__EXERCISE__
Using the article on Shirin Ebadi below, answer these questions.
1. On what date was Ebadi selected as the winner of the Nobel Peace award for 2003?
2. In which city was she due to receive her award?
3. What percentage of university students in Iran did she say are women?

--- EXCERPT Enclosed Below ---

SHIRIN EBADI OPPOSES OCCUPATION OF OTHER NATIONS
TEHRAN, 2 Dec. (IPS) Iran’s Nobel Peace laureate for 2003, Mrs. Shirin Ebadi on Tuesday rejected military occupation of other countries, saying she hoped peace would be restored in Iraq, Palestine and Afghanistan, an indirect reference to the occupation of these nations by the United States and Israel.
An outspoken human rights activist and one of Iran’s most respected lawyer,
Mrs Ebadi was selected on 10 October as the winner of the prestigious Nobel
Peace Price for 2003.
"Military occupation of a country contradicts all charters of the United Nations", she told reporters at a news conference at Iranian News Agency (IRNA) head office here Tuesday.
"I believe that the fate any nation must be left to its own people to decide", she said, adding, "The military occupation of a country under the pretext of establishing democracy, and human rights is not right", she said, reported by IRNA.
The outspoken Iranian lawyer who is also a human rights campaigner added, "I wished (former Iraqi president) Saddam Hoseyn had been toppled by the people of that country and not the occupying forces", the official IRNA said.
Taking an implicit swipe at the US-led occupation of Iraq and Afghanistan by the US-led coalition, Ebadi said, "Freedom and democracy is cannot be presented to anybody on a plate. Neither can it be inducted into a country with the force of bullets, tanks and guns, since these are among issues which are achieved through constant struggles of the people".
Mrs. Ebadi had been congratulated by most world’s leaders and personalities, including Presidents of the United States, France, Germany and Britain as well as Pope John Paul II, another nominee of the award.
"As a lawyer, judge, lecturer, writer and activist, she has spoken out clearly and strongly in her country, Iran, far beyond its borders," the Nobel awards committee said in its citation about Mrs. Ebadi.
Turning to domestic issues, she demanded Iranian women be granted the same rights as men, and that religious minorities be given the same blood money as Muslims.
Ebadi also said she believed Iranian women can run for presidency like their male peers.
According to the Nobel Peace laureate, who is planned to receive her award in Oslo, Norway on 10 December, "human rights have improved very much in Iran, compared with 20 years ago".
"We have moved on the right track regarding human rights, but this is not enough", she said.
Ebadi refused to draw a line between human rights in Iran with those in the neighbouring countries, stating, "We must not be drawn to not heed human rights only because the humans rights situation in other countries is not favourable", IRNA quoted her as having stated.
Iranian women, she said, must be given the same blood money as men. "Women constitute 60 percent of the university students (in Iran). This indicates the education status of women in the Iranian society and the educated women see no difference between themselves and men (in this regard).
"Fortunately, some of the senior clerics have announced that blood money for men and women can be equal and the Iranian women await the day when this inequality will be removed from the law".
Iranian women receive half the blood money as men, as do the religious minorities who have seen a parliament effort to make it equal quashed once by the supervisory Guardians Council.

--- End of Enclosed EXCERPT ---
--- EXTRACTED ENTRIES Enclosed Below ---

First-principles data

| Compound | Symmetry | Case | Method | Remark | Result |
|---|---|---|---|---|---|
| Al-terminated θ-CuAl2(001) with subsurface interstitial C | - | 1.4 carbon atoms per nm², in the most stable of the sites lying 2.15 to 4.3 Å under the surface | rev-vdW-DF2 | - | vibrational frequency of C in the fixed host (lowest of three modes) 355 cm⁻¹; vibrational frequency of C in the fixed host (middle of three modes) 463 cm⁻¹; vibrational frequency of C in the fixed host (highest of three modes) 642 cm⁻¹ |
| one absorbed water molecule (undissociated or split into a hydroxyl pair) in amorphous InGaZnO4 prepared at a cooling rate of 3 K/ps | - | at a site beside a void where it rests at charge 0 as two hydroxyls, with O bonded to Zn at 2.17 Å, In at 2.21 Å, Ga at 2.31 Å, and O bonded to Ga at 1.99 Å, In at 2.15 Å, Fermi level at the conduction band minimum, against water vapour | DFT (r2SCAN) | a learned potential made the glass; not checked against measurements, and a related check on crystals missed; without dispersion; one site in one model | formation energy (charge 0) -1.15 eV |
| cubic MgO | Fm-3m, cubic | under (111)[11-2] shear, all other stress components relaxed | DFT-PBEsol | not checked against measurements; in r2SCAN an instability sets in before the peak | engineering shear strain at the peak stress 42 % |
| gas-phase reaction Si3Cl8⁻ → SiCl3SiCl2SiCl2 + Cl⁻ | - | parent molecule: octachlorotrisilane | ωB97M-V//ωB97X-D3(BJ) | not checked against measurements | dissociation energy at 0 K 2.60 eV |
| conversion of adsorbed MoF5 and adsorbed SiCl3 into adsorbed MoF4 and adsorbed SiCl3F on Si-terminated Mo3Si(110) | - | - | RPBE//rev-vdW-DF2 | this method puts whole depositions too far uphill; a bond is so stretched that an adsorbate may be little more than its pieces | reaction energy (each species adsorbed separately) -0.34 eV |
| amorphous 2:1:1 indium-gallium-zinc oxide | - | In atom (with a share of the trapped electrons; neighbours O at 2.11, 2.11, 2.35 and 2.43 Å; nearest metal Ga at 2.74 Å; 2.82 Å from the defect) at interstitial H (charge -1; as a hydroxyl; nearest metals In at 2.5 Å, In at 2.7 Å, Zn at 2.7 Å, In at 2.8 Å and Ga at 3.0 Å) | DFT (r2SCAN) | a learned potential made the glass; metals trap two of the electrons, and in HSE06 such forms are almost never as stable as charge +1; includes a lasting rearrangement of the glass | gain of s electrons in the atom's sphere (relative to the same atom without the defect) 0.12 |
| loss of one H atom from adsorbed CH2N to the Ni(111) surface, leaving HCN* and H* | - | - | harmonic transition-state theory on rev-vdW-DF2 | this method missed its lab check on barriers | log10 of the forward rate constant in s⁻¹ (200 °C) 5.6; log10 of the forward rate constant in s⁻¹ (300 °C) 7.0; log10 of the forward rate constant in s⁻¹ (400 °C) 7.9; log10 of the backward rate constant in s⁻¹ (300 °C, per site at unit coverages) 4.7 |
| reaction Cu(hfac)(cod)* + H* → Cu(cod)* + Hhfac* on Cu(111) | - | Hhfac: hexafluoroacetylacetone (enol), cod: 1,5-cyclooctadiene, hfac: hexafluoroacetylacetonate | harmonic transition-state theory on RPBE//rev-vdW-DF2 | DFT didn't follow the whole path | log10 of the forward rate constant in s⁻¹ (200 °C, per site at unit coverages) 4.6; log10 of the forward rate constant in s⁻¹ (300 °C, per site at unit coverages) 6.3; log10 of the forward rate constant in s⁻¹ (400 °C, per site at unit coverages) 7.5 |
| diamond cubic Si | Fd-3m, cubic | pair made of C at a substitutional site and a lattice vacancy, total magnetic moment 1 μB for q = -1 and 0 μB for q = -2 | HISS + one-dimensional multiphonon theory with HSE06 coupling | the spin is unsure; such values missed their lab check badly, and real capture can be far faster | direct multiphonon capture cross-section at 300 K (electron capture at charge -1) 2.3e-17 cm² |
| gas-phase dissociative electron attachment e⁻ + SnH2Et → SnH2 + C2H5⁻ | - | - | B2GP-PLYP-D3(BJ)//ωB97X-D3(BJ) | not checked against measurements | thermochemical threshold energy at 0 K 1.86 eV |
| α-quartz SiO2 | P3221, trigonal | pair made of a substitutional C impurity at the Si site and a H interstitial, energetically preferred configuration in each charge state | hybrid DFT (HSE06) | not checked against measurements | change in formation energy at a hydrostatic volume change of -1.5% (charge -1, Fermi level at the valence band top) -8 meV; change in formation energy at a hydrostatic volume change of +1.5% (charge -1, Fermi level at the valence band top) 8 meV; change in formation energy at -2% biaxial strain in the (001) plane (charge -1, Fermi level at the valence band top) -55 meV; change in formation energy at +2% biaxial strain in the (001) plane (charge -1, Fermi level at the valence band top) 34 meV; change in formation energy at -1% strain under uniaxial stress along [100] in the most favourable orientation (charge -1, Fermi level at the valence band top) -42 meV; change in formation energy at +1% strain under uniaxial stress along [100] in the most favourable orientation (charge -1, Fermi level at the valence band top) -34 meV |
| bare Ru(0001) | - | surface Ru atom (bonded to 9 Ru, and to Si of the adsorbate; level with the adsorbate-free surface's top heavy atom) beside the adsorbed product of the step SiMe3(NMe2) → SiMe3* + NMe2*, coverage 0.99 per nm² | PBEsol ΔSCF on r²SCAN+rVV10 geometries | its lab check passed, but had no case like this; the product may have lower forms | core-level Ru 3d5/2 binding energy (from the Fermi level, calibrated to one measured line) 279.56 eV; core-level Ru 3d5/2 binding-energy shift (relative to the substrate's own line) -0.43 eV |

--- End of Enclosed EXTRACTED ENTRIES ---

__YOUR SOLUTION__
1. She was selected on 10 October.
2. She was due to receive it in Oslo, Norway.
3. She said that women make up 60 percent of the university students.